A manager’s responsibility includes risk management. There are many components to risk management, most of which are on the anticipatory or preventative side. But there are post-incident techniques and practices that should be followed. This article addresses post-incident practices involving a slip and fall or trip and fall accident. The basic goal is to gather and preserve information to avoid or reduce risk later.
There are many incidents that will never turn into a lawsuit. But when an incident does turn into a lawsuit, factual details and reliable evidence matter. Because of many factors, such as the length of time for injuries to heal, delay associated with insurance investigations or payments, delay in retaining attorneys, and multi-year legal time limits within which to file a lawsuit, it can be several years between an incident and the ensuing lawsuit. Associations are frequently prejudiced by the loss of information which could have been easily preserved at the time of the incident. Capturing that information early in the process will help the association eliminate or reduce its liability from an accident. It is extremely difficult, if not impossible, to re-create or reconstruct such details several years later.
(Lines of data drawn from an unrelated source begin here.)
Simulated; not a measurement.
{"formula": "Cu2CdGeTe4", "space_group": "I-42m", "property": "band gap under pressure", "method": {"name": "r²SCAN+rVV10, from cells of slightly less and more volume with the shape and atoms relaxed, at 0 K", "program": "dft", "known_error": "In our tests of r²SCAN on nine mostly stiff crystals without moments, the gap's dE/d ln V was on average 1.0 eV from the measured one and its dE/dP 7 meV per GPa, though a soft crystal's error per GPa can be many times that."}, "notes": ["The remaining notes are on the crystal's structure and ground state.", "r²SCAN+rVV10 puts Cu's and Ag's filled d levels too high, so such a compound's gap is typically 0.6 to 1.1 eV too narrow, and can close.", "With spin–orbit coupling a gap in r²SCAN+rVV10 is usually too narrow, so it needn't be nearer the real one than the gap without."], "caution": "Some of these results are doubtful; see the notes after them.", "structure": {"cell": {"a": 6.151, "c": 11.918}, "sites": [["Cu", "4d", 0, 0.5, 0.25], ["Cd", "2a", 0, 0, 0], ["Ge", "2b", 0, 0, 0.5], ["Te", "8i", 0.2359, 0.2359, 0.3622]], "relaxed_in": "r²SCAN+rVV10", "starting_structure": "a calculated one from the Materials Project"}, "values": {"gap_slope_with_pressure_meV_per_GPa": 26.0, "gap_slope_with_log_volume_eV": -1.41, "least_direct_gap_slope_with_log_volume_eV": -3.21, "hydrostatic_bulk_modulus_GPa": 54.4}, "ground_state": {"method": "r²SCAN+rVV10", "program": "dft", "energy_above_hull_meV_per_atom": 13, "band_gap_eV": 0.16, "band_gap_with_spin_orbit_eV": 0.0, "magnetic_order": "none"}, "notes_on_the_results": {"notes": ["With 1% less and more volume (steps of 0.01 in ln V), and the shape and atoms relaxed, the pressure changes by +0.56 and −0.53 GPa, which is a bulk modulus of 54.4 GPa. Each 1% of volume changes a by 0.32% and c by 0.35%.", "The r²SCAN+rVV10 gap changes by +14 meV when squeezed and by −15 meV when stretched, so dE/d ln V is −1.41 eV and dE/dP is 26.0 meV per GPa.", "The least direct gap changes by +32 meV when squeezed and by −32 meV when stretched, so its dE/d ln V is −3.21 eV and its dE/dP is 58.9 meV per GPa.", "Spin–orbit coupling closes the gap in r²SCAN+rVV10, so these values, which leave it out, may be far off."]}, "run_times": {"this_property": ["r²SCAN+rVV10 relaxation in a fixed cell, 5 runs (8 atoms, 200 k-points): from 11 s (1 step) to 91 s (3 steps) on 16 vCPUs (AMD EPYC), summing to 2.6 min.", "r²SCAN+rVV10 single point with band energies, 3 runs (8 atoms, 5×5×5 k-mesh, bands at 70 k-points): 59 to 64 s each on 4 vCPUs (Intel Xeon), summing to 3.1 min.", "Together these used 54 vCPU-minutes."]}}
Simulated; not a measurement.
{"formula": "Sc4MgRu3", "space_group": "P4/mmm", "property": "Bader charges", "method": {"name": "r²SCAN, with Bader's analysis of the density", "program": "our DFT code", "known_error": "In our tests on over 100 crystals, our DFT code's and VASP's mean charges of an element differed by 0.01 e in the median, and by about 0.3 e at most, in perchlorates, where our DFT code's match a calculation with all the electrons."}, "notes": ["Sites are numbered by element in the order of the structure's list, and are given only where an element's atoms differ by 0.05 e or more.", "A Bader charge is not an oxidation state: in a salt it's usually smaller, and in an alloy it also counts how the atoms share the space.", "Our own script averages the atoms' charges, and gives any maximum of the density on a bond between two like atoms of a non-metal or metalloid to those atoms.", "Electrons between the atoms, as in an electride, count as an atom's unless the density has a maximum there."], "caution": "The crystal's structure or ground state is in some doubt; see the notes after the results.", "structure": {"cell": {"a": 4.581, "c": 6.672}, "sites": [["Sc", "4i", 0, 0.5, 0.2701], ["Mg", "1a", 0, 0, 0], ["Ru", "1b", 0, 0, 0.5], ["Ru", "1c", 0.5, 0.5, 0], ["Ru", "1d", 0.5, 0.5, 0.5]], "relaxed_in": "r²SCAN", "starting_structure": "a calculated one from the Alexandria database"}, "values": {"mean_charges_e": {"Sc": 1.41, "Mg": 1.25, "Ru": -2.3}, "charges_of_unlike_sites_e": {"Ru1": -2.43, "Ru2": -2.84, "Ru3": -1.63}, "mean_basin_volumes_Å3": {"Sc": 11.2, "Mg": 7.8, "Ru": 29.2}}, "ground_state": {"method": "r²SCAN", "program": "our DFT code", "energy_above_hull_meV_per_atom": 37, "magnetic_order": "none"}, "notes_on_the_results": {"notes": ["The remaining notes are on the crystal's structure and ground state.", "The crystal lies 37 meV per atom above another structure of this formula, one built by analogy with a form of Sc₄MgCd₃, in space group P4/mmm too but with its atoms arranged differently."]}, "run_times": {"this_property": ["Our DFT code, r²SCAN single point with Bader charges (8 atoms, 640 k-points): 23 s on 4 vCPUs (Intel Xeon)."]}}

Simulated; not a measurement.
{"formula": "BaSrO2", "space_group": "R-3m", "property": "Raman spectrum", "method": {"name": "harmonic modes at Γ, from force constants, Born charges and Raman tensors by perturbation theory in r²SCAN, with Placzek's formula for a powder's areas at 532 nm and 300 K, off resonance", "program": "The DFT code, with our own scripts for the modes, their symmetries and their areas", "known_error": "In our tests on 40 insulators, half of 110 measured Raman lines were met within 1.4%, and nine in ten within 7%; the line of largest area was the one that is measured strongest in 8 of 10 crystals (whose spectra we took from memory), and no efficiency was set against a measured one."}, "notes": ["Strongest means of largest area. Widths aren't calculated, and a narrow line may stand taller.", "Only a few kinds of bond are examined in naming a mode's motion, so it may also stretch others.", "The remaining notes are on the crystal's structure and ground state.", "The gap in r²SCAN is typically 20 to 30% too narrow, by our tests."], "caution": "Some of these results are doubtful; see the notes after them.", "structure": {"cell": {"a": 3.775, "c": 18.621}, "sites": [["Ba", "3a", 0, 0, 0], ["Sr", "3b", 0, 0, 0.5], ["O", "6c", 0, 0, 0.2448]], "relaxed_in": "r²SCAN", "starting_structure": "a calculated one from the Materials Project"}, "values": {"lines_allowed_by_symmetry": 2, "strongest_line_cm-1": 411, "strongest_line_percent_of_area": 58, "strongest_line_efficiency_1e-9_per_cm_per_sr": 22, "total_efficiency_1e-9_per_cm_per_sr": 38, "lines": [{"frequency_cm-1": 243, "symmetry": "Eg", "area_percent_of_strongest": 73, "kinetic_energy_and_motion": "O 100%; stretches Sr–O and Ba–O"}, {"frequency_cm-1": 411, "symmetry": "A1g", "area_percent_of_strongest": 100, "kinetic_energy_and_motion": "O 100%; stretches Ba–O and Sr–O"}], "optical_modes_by_where_symmetry_allows_them": {"Raman": "A1g + Eg", "infrared": "2A2u + 2Eu"}, "mean_electronic_permittivity": 3.74}, "ground_state": {"method": "r²SCAN", "program": "dft", "energy_above_hull_meV_per_atom": 23, "magnetic_order": "none"}, "notes_on_the_results": {"notes": ["The line at 243 cm⁻¹ is 73% as strong as the strongest, so the calculation's error could make them change places.", "In the vibration at 411 cm⁻¹, with the largest move of an atom taken as 0.1 Å, the first-order changes of length include +0.06 Å for Sr–O (2.62 Å long) and −0.06 Å for Ba–O (2.73 Å long).", "With a least direct gap of only 3.03 eV in r²SCAN, the Raman strengths are rough, and in our test a gap of 1.2 eV gave ZnO the wrong strongest line. They grow fast as a gap narrows, so any error in the gap shows in them, and a laser of 2.33 eV that is near the real gap, or above it, gives other strengths, by resonance.", "A separate calculation of its harmonic spectrum, by frozen waves, found no imaginary mode at its own wavevectors.", "The remaining notes are on the crystal's structure and ground state.", "Learned potentials relaxed some other structures of this formula and put them higher, and DFT didn't calculate them, so one may still be lower."]}, "run_times": {"this_property": ["r²SCAN DFPT Γ-point phonons, permittivity and Born charges with their ground state (4 atoms, 108 k-points, further k-points of its own for the field's response): 30 s on 4 vCPUs (Intel Xeon Platinum 8259CL).", "r²SCAN DFPT Raman tensors and χ⁽²⁾ with their ground state (4 atoms, 4×4×4 k-mesh, 7×7×7 k-mesh for the density and further k-points of its own for the field's response): 16 s on 16 vCPUs (AMD EPYC).", "Together these used 6.3 vCPU-minutes."]}}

There are many incident report forms that provide guidance for the types of information which should be preserved as soon as possible. Basic identification data such as complete names, addresses, phone numbers, the role of the persons in the incident, etc. should be written down. The precise location of the incident should be documented. The recorded Information is not “down behind the garage”, but “25 feet from the southeast corner of garage unit XX, approximately 6 inches from the curb.”
If possible, take photographs of the incident and the person involved from all angles. Identify within the file who took the photograph and when it was taken. If the opportunity exists, promptly photograph conditions after the incident. This is especially valuable and critical with rapidly changing conditions such as a hail storm, accumulating snow, or melting ice.
If possible, get the involved persons and witnesses to write out or email specific statements about what happened. If that is not possible, obtain their version of events, and write the statement yourself. If there is some other involved entity or party, secure their information. For example, if it is a slip and fall incident on an icy or shoveled sidewalk, ascertain who was the contractor providing snow removal services, determine the name of the person who was last out at the property, and find out exactly when they had previously maintained that area. If there is a bystander witness, obtain their complete information, including home and work addresses and phone numbers.
If a person is taken away by ambulance, or if the police responded, obtain the name of the ambulance service, and vehicle number, and the names, badge numbers, and telephone numbers of the EMTs, the police officers, etc. Details matter. Consider the difference in quality between: “she slipped and fell on the sidewalk” and: “she was wearing flip flops and carrying her child, and slipped and fell when her dog ran underfoot.” Both are true. Which one is more helpful to the association?
You may later learn about an insurance adjuster on behalf of either a victim or the association. The claim adjustment report gets filed away in the insurance company’s records. But if you don’t record the name of the insurance company, the name of the adjuster, and the address, claim number, and phone number, the association may not have the ability to recall the adjuster or the insurance company if suit is filed two to three years later. This is especially true if the association changes insurance companies, insurance agents, or managers.
Realization, identification, and preservation of key facts take no more than 30 to 60 minutes. It may seem bothersome at the time, but it will save hours and days of investigation later on, and those details may help to exonerate the association or to shift responsibility to a third-party. The devil is in the details.